When asked if he, as the then NSA, remembered that he had dealing with Metuh and his (Metuh’s) firm, Destra Investments Limited, in 2014, Dasuki said, “I cannot confirm if I had any dealing with him from memory.”

He added, “If I have any dealing at all as it relates to this case, it’s not possible that without reference to my record, I cannot respond in a manner that will please you (referring to Metuh’s lawyer).

He said as the NSA he was “essentially a principal staff officer in the Office of the President”.

Asked why he was in court, he said, he said, “I am here to answer to a court ruling, a subpoena.”

When asked to give the details about the payment, Dasuki said, “That will be very difficult for me to give any details of the money paid to Chief Olisa Metuh and the second defendant (Destra Investment Limited) without reference to my records. “Three years is a long time.”

Asked when he could have access to his records, Dasuki said, “I have stated earlier that I have been in custody for two years.
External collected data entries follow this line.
Surrogate-model predictions

Crystal  Space group  Case  Method  Remark  Result
4H-SiC  P63mc  Al on Si's site next to interstitial N  ML-HSE06  shallow levels aren't counted  CBM-referenced depth of ε(0/-1) 1.43 eV
hexagonal La2O3  -  nickel interstitial beside a nitrogen atom occupying an oxygen site  surrogate HSE06  -  binding energy associated with N_O(-1) + Ni_i(0) → N_O–Ni_i(-1) 0.46 eV
m-HfO2  -  Li interstitial next to a Li atom at an interstitial site  estimated HSE06  shallow levels aren't counted  ε(+2/0) − E_V 4.99 eV
rutile GeO2  -  diffusing Se interstitials in charge state +2  ML-r2SCAN  -  energy barrier for diffusion (excluding formation) 1.08 eV
rutile SnO2  -  As on O's site next to P on Sn's site  ML-predicted HSE06  -  binding energy of the neutral pair 2.02 eV
rutile TiO2  -  Ge_Ti-Si_Ti complex  ML-HSE06  -  binding energy (positive if they attract) (Fermi level at the host's own trapped hole's level) 0.03 eV
wurtzite ZnO  -  vacancy-assisted I on O sites (with V_O), q = +1  estimated r2SCAN  -  migration barrier 2.73 eV
TaN  P-6m2  lanthanum migration by the vacancy mechanism, WC-type, on Ta's site, paired with a vacancy of Ta  ML-estimated r2SCAN  -  migration energy 4.29 eV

Estimated by a model fitted to DFT

{"compound": "orthorhombic lanthanum yttrium oxide (100)/monoclinic arsenic trisulfide (010) interface", "method": "ML-r2SCAN+rVV10", "work of interfacial separation [J/m^2]": 0.59}
{"compound": "hexagonal niobium diboride (0001)/hexagonal praseodymium bromide (10-10) interface", "method": "ML-r2SCAN+rVV10", "remark": "this method failed a lab check: work of separation", "work of interfacial separation [J/m^2]": 0.89}
{"compound": "cubic scandium monosulfide (100)/tetragonal strontium molybdate (001) interface", "method": "ML-r2SCAN+rVV10", "remark": "this method failed a lab check: work of separation", "work of interfacial separation [J/m^2]": 1.34}
{"compound": "tetragonal NiSi3P4(101)/trigonal germanium dioxide (10-10) interface", "method": "ML-r2SCAN+rVV10", "work of interfacial separation [J/m^2]": 2.45}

As soon as authorities decide to obey the subsisting court orders.

“I have four bail court orders and an ECOWAS Court ruling. When they release me, I can go through the records. “That is when I will be able to give a timeline. As long as I am in detention, the answer is I don’t know.”

He confirmed that he had filed processes before the Supreme Court in respect of his bail which had been slated for hearin on January 25, 2018

At this point, Etiaba sought an adjournment on the basis of the need for Dasuki to have an access to his records.

Justice Abang fixed November 3 for ruling.